Walther’s new LGV Challenger breakbarrel spring air rifle: Part 4
by Tom Gaylord, a.k.a. B.B. Pelletier
Wow! That’s my assessment from today’s test. Please read the explanation of how I arrived at that result.
Today, I shot the .22-caliber Walther LGV Challenger air rifle at 25 yards with open sights. You’ll remember that it has fiberoptics front and rear, but they can be defeated by lighting the target brightly and sitting in a dark place to shoot. Fiberoptics are not good sights for precision shooting, but they’re good for a fast snap shot when hunting. These can be used both ways, so they’re wonderful.
I always become concerned when I shoot indoors at 25 yards — especially when using open sights. I have only a few inches of clearance through the garage door; and if a pellet goes astray, it could plow into the woodwork around the door. I needn’t have worries with the LGV, however, because the only place those pellets went was to the target.
JSB Exact Jumbo Heavies
Reader Kevin asked me to try the rifle with 18.1-grain JSB Exact Jumbo Heavy pellets, so I did. I was concerned that a 12 foot-pound rifle wouldn’t be able to handle a pellet so heavy, but that wasn’t a problem. In fact, this pellet gave me the best 10-shot group of the test, measuring 0.78 inches between centers. That’s just a hair over 3/4 of an inch!
Ten JSB Exact 18.1-grain heavies made the best group at 25 yards. It measures 0.78 inches between centers. This is great for 10 shots at 25 yards with open sights.
The first group was low on the target, so the rear sight was adjusted up for the next pellet, which was the 14.3-grain Crosman Premier. As you can see, I lucked into the perfect sight adjustment for this pellet and tore out the center of the bullseye. I realize this makes a lot of people feel better about the group, but I hope you readers realize that it’s simply a matter of sight adjustment that determines where the pellets land. If the gun will shoot a tight group, then you can move that group anywhere you want. This one certainly does shoot very tight.
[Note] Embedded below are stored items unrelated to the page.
About these data: all values are estimated by a machine-learned model of the named method and are neither calculated nor measured. Some random noise has been added.

We report the ML-estimated r2SCAN+rVV10 work of separation for the Bi(0001)/NbO(110) (niobium monoxide structure) junction incorporating N at an areal density of 9.5 nm^-2 (remark: this method has passed no lab check, and failed one on pairs that react) as 0.8 J/m².
For an interface holding S impurities at 3.6e14 cm⁻² between Ni(111) and rutile-type RuO2(100) (remark: not checked against measurements), the work of separation (relaxed separated slabs minus the joined interface, per unit area, with the impurity on its preferred side) expected from ML-estimated r2SCAN is 1.2 J/m².
For the work of separation after relaxation for a film of AgMg(110) on Si-ended 312 MAX-type Ti3SiC2(0001) with 6.7e14 atoms/cm² of B at the interface (remark: not checked against measurements), the ML-estimated r2SCAN value is 1.6 J/m².
With ML-estimated r2SCAN+rVV10, the film-substrate work of separation (including relaxation, with the impurity remaining on the surface where it is more stable) for the NiAl(110)-on-LiAlO2(100) (γ-LiAlO2 structure) interface carrying Si impurities at 1.0e15 cm⁻² (remark: this method failed a lab check: a work of adhesion's change between two substrates) is about 0.8 J/m2.
If you need the relaxed work of separation for the Cu3Au(111)/rutile-type IrO2(101) interface after the addition of a sheet density of 8.2e14 Mg atoms per cm² (remark: this method has passed no lab check, and failed one on pairs that react), ML-estimated r2SCAN+rVV10 gives 1.4 J/m².
Using ML-estimated r2SCAN, we find that the relaxed film-substrate work of separation for Ir(111) on RuB2(110) (ruthenium diboride structure) with Cl at a coverage of 0.45 ML between them (remark: not checked against measurements) is 0.05 J/m².

Machine-learning estimates, not calculations

We ran estimated r²SCAN+rVV10 on P6/mmm YCu5(10-10) on Fd-3m YNi2(100) and found that its ideal work of separation is 3 J m⁻².
When cubic SrPd2(111)/TaN(11-20) [P-62m] is calculated with estimated r²SCAN+rVV10, the ideal work of separation is 2.1 J m⁻².
When I41/amd YSi2(001) on P63/mmc Ti2AlC(0001) is calculated with estimated r²SCAN+rVV10, the ideal work of separation is 3.7 J m⁻².
We ran estimated r²SCAN+rVV10 on hexagonal Ti(10-10)/cubic NaF(100) (remark: this method failed a lab check: work of separation) and found that its ideal work of separation is 0.7 J m⁻².
When cubic Cu3Au(110)/B3 AlSb(110) is calculated with estimated r²SCAN+rVV10 (remark: this method failed a lab check: work of separation), the ideal work of separation is 1.6 J m⁻².
We ran estimated r²SCAN+rVV10 on Li(110)/ZnWO4(010) (remark: this method failed a lab check: a work of adhesion's change between two substrates) and found that its ideal work of separation is 1.8 J m⁻².
When orthorhombic MoP2(010)/hexagonal ScTe(10-13) is calculated with estimated r²SCAN+rVV10, the ideal work of separation is 1.9 J m⁻².
When cubic MgAg(110)/tetragonal TaTe4(100) is calculated with estimated r²SCAN+rVV10, the ideal work of separation is 0.9 J m⁻².
We ran estimated r²SCAN+rVV10 on bcc Cr(110)/monoclinic TaAs2(20-1) and found that its ideal work of separation is 3.4 J m⁻².
When tetragonal CoGa3(001)/tetragonal Ni3P(110) is calculated with estimated r²SCAN+rVV10, the ideal work of separation is 2.7 J m⁻².
We ran estimated r²SCAN+rVV10 on α-Co2Si(101)/hexagonal MnTe(0001) (remark: this method failed a lab check: work of separation) and found that its ideal work of separation is 2 J m⁻².
When cubic LiZn(111)/tetragonal KInTe2(100) is calculated with estimated r²SCAN+rVV10 (remark: this method failed a lab check: work of separation), the ideal work of separation is 0.7 J m⁻².
When tetragonal NbRu(111)/cubic SrTl(110) is calculated with estimated r²SCAN+rVV10, the ideal work of separation is 2.6 J m⁻².
When monoclinic TiO(20-1)/CuAu-type NbIr(110) is calculated with estimated r²SCAN+rVV10, the ideal work of separation is 3.5 J m⁻².
We ran estimated r²SCAN+rVV10 on P-62m Pd2Si(11-21) on Imm2 Cu2SnTe3(121) and found that its ideal work of separation is 1.4 J m⁻².
We ran estimated r²SCAN+rVV10 on monoclinic Zn2V2O7(110)/orthorhombic Rh2O3(001) and found that its ideal work of separation is 1.3 J m⁻².
When Na(110) on Ti-ended CaTiO3(010) (orthorhombic perovskite structure) is calculated with estimated r²SCAN+rVV10 (remark: this method failed a lab check: a work of adhesion's change between two substrates), the ideal work of separation is 1.2 J m⁻².
When Pm-3n Nb3Ge(111) on Pmn21 WTe2(001) is calculated with estimated r²SCAN+rVV10, the ideal work of separation is 1.7 J m⁻².
When P63/mmc V2GaC(0001) on Pnma SrCO3(001) is calculated with estimated r²SCAN+rVV10 (remark: this method failed a lab check: work of separation), the ideal work of separation is 1 J m⁻².
We ran estimated r²SCAN+rVV10 on P6/mmm NbB2(11-20) on Pnnm NiSb2(010) and found that its ideal work of separation is 1.6 J m⁻².
When Cmcm Fe3Al2Si4(021) on Im-3m Mo(100) is calculated with estimated r²SCAN+rVV10, the ideal work of separation is 4.5 J m⁻².
When P6/mmm ThIr5(10-10) on P21/c TaON(111) is calculated with estimated r²SCAN+rVV10 (remark: this method failed a lab check: work of separation), the ideal work of separation is 2.5 J m⁻².
We ran estimated r²SCAN+rVV10 on hexagonal perovskite Ba5Ta4O15(0001)/trigonal MgBe2N2(0001) and found that its ideal work of separation is 0.9 J m⁻².
We ran estimated r²SCAN+rVV10 on cubic RuGe(100)/cubic HfO2(110) and found that its ideal work of separation is 1.4 J m⁻².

Ten Premiers landed in a group that measures 1.147 inches between centers. It’s not as tight as the previous group, but we expect that to happen with different pellets. The irony is that because this group is centered on the bull, it’ll look better to those who think the object is to the strike the center of the target regardless of anything else.
Ten Crosman Premiers made a 1.147-inch group. It happens to be centered on the bull but isn’t as tight as the previous pellet.
Predator Big Boy
I did try a group of 10 Predator Big Boy pellets in the LGV; but at 26.2 grains they’re clearly too heavy for this powerplant. They opened to 1.657 inches at 25 yards, which told me this isn’t the right pellet for this rifle. I could also hear a very long lag between firing and the pellet hitting the trap, so the velocity must be in the high 300s or low 400s.
Ten Predator Big Boys made an open 1.657-inch group. This is obviously not the pellet for the LGV.
JSB Exact Jumbo Express
I finished the test with 10 JSB Exact Jumbo Express pellets that weigh 14.3 grains. I tried it because, in the 10-meter test, 13.4-grain JSB Exact RS domes didn’t do as well as the others. But at 25 yards, this pellet certainly did very well. Ten pellets grouped in 0.786 inches, just a whisker larger than the group of 18.1-grain heavies…and really too close to call.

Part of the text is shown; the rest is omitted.